* [Excerpted text]
☆ ☆ ☆ ☆ ☆ ☆ ☆
I think I first read Marcus Aurelius at school, but I only really got into Stoicism after university, in my early 20s. It helped me through an emotional crisis and I thought, wow, this stuff really works.
I’ve noticed that people often confuse being a Stoic (capital “S”) with stoic (lower-case “s”). Can you briefly explain the difference?
People often think being ‘stoic’ means not showing any emotion. But the Stoics didn’t suppress their emotions. They understood how emotions arose through our beliefs, and how we can change our emotions by changing our beliefs. So they would deconstruct negative emotions by deconstructing the beliefs that gave rise to them. That’s different to suppression.
Stoicism is a philosophy of life and not a religion. Accordingly, how do you think Stoicism and religion relate to each other? Is it possible that there are both atheistic Stoics and a theistic Stoics?
There definitely are today. Some Stoics are fiercely atheistic. In the ancient world, too, I think there were theistic and atheistic Stoics – I’m not sure Marcus Aurelius or Seneca always believed in God, while Epictetus seems more religious to me.
Many people often think that Zen Buddhism and Stoicism are very similar. In many ways I think they are too. Can you describe what you think the main differences are?
I don’t know much about Zen, but in general, Buddhism has more of an emphasis on compassion and loving-kindness than Stoicism. Of course, Buddhism also believes in reincarnation – so you accept what happens to you not because it’s the will of God (which is what Stoics believe) but because you caused it in a previous life. And if your life is crappy, don’t worry, you’ll have another one – Stoics by contrast are rather reticent about what happens in the after-life. Also, Buddhism has the whole tradition of breath exercises which the Stoics didn’t have. So there are many differences – but some similarities as well, such as the aim of overcoming attachment and aversion, the idea of transcending passion by becoming mindful of one’s beliefs and attitudes.
What kind of people do you think are drawn to Stoicism?
Mainly men, typically middle class, sometimes it’s people who lacked a strong father figure so they’ve needed to construct their own moral code. They’re often pretty individualistic, can be quite libertarian. And a lot of people in public service too. That’s a generalisation – there are many different types of Stoics today.
☆ ☆ ☆ ☆ ☆ ☆ ☆
* [Work order] According to the interview on Stoicism, which tradition of exercises does Buddhism have that the Stoics lacked?

* [Data segment]
☆ ☆ ☆ ☆ ☆ ☆ ☆
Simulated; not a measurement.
{"material": "amorphous Co₇₁Hf₂₀Zr₉", "nominal_atomic_percent": {"Co": 71.0, "Hf": 20.0, "Zr": 9.0}, "how_its_cells_were_made": "The learned potential PET-OMat-S 1.0 cooled 4 melts of about 100 atoms (starting temperature 2000 to 2100 K) at 15 to 16 K/ps, with its pressure corrected to DFT's, to 45% of their starting temperature, and then to 300 K in a few ps. VASP, in r²SCAN at one k-point, with collinear spin from a ferromagnetic start, then relaxed each glass's atoms and volume at 0 K. So fast a quench leaves more disorder than a real glass has, and the composition may really crystallise or unmix.", "cell": "Number 4 of 4. One cell's values scatter about the glass's.", "atoms_in_the_cell": {"Co": 72, "Hf": 20, "Zr": 9}, "structure": {"method": "A learned potential's quench, relaxed in r²SCAN by VASP.", "cubic_cell_side_angstrom": 11.148, "positions_angstrom": {"Co": [[3.1, 8.33, 10.49], [4.96, 2.55, 3.19], [9.93, 6.64, 10.6], [8.47, 1.89, 4.94], [10.41, 2.77, 0.78], [3.96, 6.87, 1.09], [3.34, 1.49, 4.61], [6.74, 3.37, 4.36], [7.71, 5.65, 2.37], [4.18, 2.72, 10.26], [2.97, 3.78, 3.64], [2.06, 8.21, 1.72], [5.63, 6.25, 5.54], [3.57, 4.41, 1.24], [10.3, 7.01, 5.67], [5.96, 7.68, 1.99], [4.81, 0.0, 3.43], [1.25, 2.02, 3.95], [9.26, 8.78, 9.81], [5.44, 0.86, 0.66], [9.94, 7.45, 3.28], [0.57, 1.24, 7.64], [8.27, 4.89, 0.07], [0.24, 9.95, 2.69], [10.68, 4.4, 10.27], [10.45, 1.81, 9.63], [7.35, 11.01, 6.98], [6.16, 5.85, 0.45], [1.23, 3.72, 2.08], [6.57, 3.91, 9.61], [4.7, 7.97, 8.72], [9.84, 0.17, 6.39], [2.33, 7.17, 8.62], [8.96, 9.84, 2.61], [10.07, 4.66, 6.71], [1.7, 10.24, 0.64], [10.32, 2.83, 3.25], [2.37, 5.97, 2.62], [8.35, 3.34, 2.22], [1.13, 0.56, 10.07], [9.36, 0.97, 1.92], [6.86, 9.4, 8.84], [8.26, 6.36, 6.74], [2.56, 1.94, 8.73], [5.04, 10.17, 7.42], [3.17, 5.81, 4.89], [10.18, 9.33, 4.76], [0.64, 8.62, 6.98], [1.53, 6.09, 6.59], [8.83, 4.55, 8.82], [2.04, 4.76, 8.7], [4.4, 3.2, 7.93], [2.46, 10.44, 3.17], [5.64, 8.02, 10.82], [10.31, 0.51, 4.02], [0.6, 8.6, 10.01], [0.14, 3.48, 8.22], [6.64, 9.62, 2.89], [6.31, 7.95, 6.9], [0.6, 1.13, 1.88], [3.68, 10.32, 5.34], [3.92, 5.5, 7.18], [4.87, 10.07, 9.89], [10.87, 10.38, 8.48], [3.54, 0.85, 7.01], [8.65, 11.08, 9.04], [10.91, 8.18, 1.15], [10.77, 2.44, 5.65], [6.06, 9.73, 5.28], [8.14, 10.62, 4.76], [3.38, 0.54, 10.54], [4.57, 3.84, 5.39]], "Hf": [[8.29, 7.71, 1.06], [1.68, 3.15, 10.78], [2.2, 3.2, 6.39], [2.44, 10.1, 8.5], [3.52, 8.01, 6.5], [5.25, 5.33, 3.14], [4.35, 5.39, 9.84], [5.77, 1.36, 5.74], [4.22, 9.79, 1.24], [10.8, 6.51, 8.33], [7.19, 10.33, 0.13], [8.82, 2.17, 7.55], [5.91, 3.37, 0.89], [7.09, 1.06, 2.74], [7.6, 7.73, 4.31], [10.26, 10.63, 0.14], [1.22, 10.97, 5.57], [1.52, 6.24, 11.04], [5.86, 1.15, 8.95], [4.33, 8.2, 3.73]], "Zr": [[8.71, 4.79, 4.59], [6.6, 4.33, 7.08], [3.12, 1.58, 1.78], [10.29, 5.35, 1.76], [1.29, 7.98, 4.29], [7.4, 6.75, 9.24], [0.57, 4.88, 4.46], [8.24, 2.12, 10.79], [8.94, 8.9, 7.09]]}}, "density": {"method": "The volume that VASP's r²SCAN gave after the learned potential's quench.", "known_error": "Against 31 measured amorphous metals it was 3% high on average, and its root-mean-square error in a change was 9%.", "g_per_cm3": 10.3}}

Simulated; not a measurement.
{"formula": "SrAg2GeSi", "space_group": "I4mm", "property": "relaxed structure and formation energy", "method": {"name": "r²SCAN", "program": "dft", "known_error": "On alloys and other crystals with few anions or none in our tests, it missed measured formation enthalpies by 0.05 eV per atom and volumes by 1.5% on average. Its competing phases and elements may have used any of our builds. Put on one zero, their energies agreed within 0.13 meV per atom in nine of ten, but about one magnetic run in fifty ended in another state."}, "notes": ["A learned potential took the relaxation's first steps, and DFT finished it. No distortion of lower symmetry was looked for, except any that an order of spins or orbitals brings, so the crystal may be unstable against one.", "The hull is built from a list of measured and predicted phases of these elements, in the same method. Most of those were relaxed by a learned potential and then loosely by DFT, which in a few left the potential's cell as it was.", "In our tests the cohesive energies of 22 transition metals missed by 0.4 eV per atom on average, and a compound carries its elements' errors in proportion.", "The states at the Fermi level are averaged over about 0.1 eV.", "The formation energy is relative to fcc Sr (ferromagnetic in r²SCAN, unlike the real metal; the moments lower that metal by about 8 meV per Sr atom), fcc Ag, diamond Ge and diamond Si.", "Our list of phases has no other structure of this formula, so none was compared."], "structure": {"cell": {"a": 4.42, "c": 10.66}, "sites": [["Sr", "2a", 0, 0, 0], ["Ag", "4b", 0, 0.5, 0.2465], ["Ge", "2a", 0, 0, 0.3924], ["Si", "2a", 0, 0, 0.6163]], "relaxed_in": "r²SCAN", "before_relaxation": {"source": "a calculated one from the Open Quantum Materials Database", "space_group": "I4mm", "cell": {"a": 4.459, "c": 10.714}, "sites": [["Sr", "2a", 0, 0, 0], ["Ag", "4b", 0, 0.5, 0.2458], ["Ge", "2a", 0, 0, 0.3917], ["Si", "2a", 0, 0, 0.6167]]}}, "values": {"formation_energy_eV_per_atom": -0.336, "energy_above_hull_meV_per_atom": 10, "cohesive_energy_eV_per_atom": 3.55, "band_gap_eV": 0.0, "states_at_fermi_level_per_eV_per_atom": 0.28, "unenhanced_sommerfeld_coefficient_mJ_per_K2_per_mol_of_atoms": 0.66, "density_g_per_cm3": 6.44, "volume_Å3_per_atom": 20.83, "magnetic_order": "none", "dimensions_of_bonding": 3, "is_polar": true, "nearest_neighbours_Å": {"Ge–Si": 2.39, "Ag–Si": 2.61, "Sr–Ge": 3.33}, "neighbours": {"Sr": "4 Ge at 3.33 Å, 4 Si at 3.36 Å and 8 Ag (4 at 3.43 and 4 at 3.49 Å)", "Ag": "2 Si at 2.61 Å, 2 Ge at 2.70 Å, 4 Ag at 3.13 Å and 4 Sr (2 at 3.43 and 2 at 3.49 Å)", "Ge": "1 Si at 2.39 Å, 4 Ag at 2.70 Å and 4 Sr at 3.33 Å", "Si": "1 Ge at 2.39 Å, 4 Ag at 2.61 Å and 4 Sr at 3.36 Å"}, "lowest_mixture_of_other_formulas": [{"formula": "Sr2AgGe3", "space_group": "Fmmm", "share_of_atoms": 0.4, "formation_energy_eV_per_atom": -0.6, "structure_is_from": "OQMD"}, {"formula": "Ag", "share_of_atoms": 0.3}, {"formula": "Sr2AgSi3", "space_group": "Fmmm", "share_of_atoms": 0.2, "formation_energy_eV_per_atom": -0.532, "structure_is_by_analogy": true}, {"formula": "Si", "share_of_atoms": 0.1}], "energy_above_that_mixture_meV_per_atom": 10}, "notes_on_the_results": {"notes": ["No lower state came from starting with parallel spins."]}, "run_times": {"relaxation_and_ground_state": ["The learned potential PET-MAD, first guess at the structure, which DFT may not use (5 atoms): 11 s on 4 vCPUs (AMD EPYC).", "r²SCAN single point, 5 runs (5 atoms): from 5 s (288 k-points, light settings) to 10 s (288 k-points, spin-polarised, light settings) on 4 vCPUs (AMD EPYC), summing to 40 s.", "r²SCAN relaxation, 2 runs (5 atoms, 5 steps): 15 s (400 k-points) and 16 s (864 k-points) on 4 vCPUs (AMD EPYC).", "r²SCAN single point with band energies (5 atoms, 512 k-points, bands at 199 k-points): 53 s on 4 vCPUs (Intel Xeon).", "Together these used 9.0 vCPU-minutes."]}}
☆ ☆ ☆ ☆ ☆ ☆ ☆
* [The answer] Breath exercises.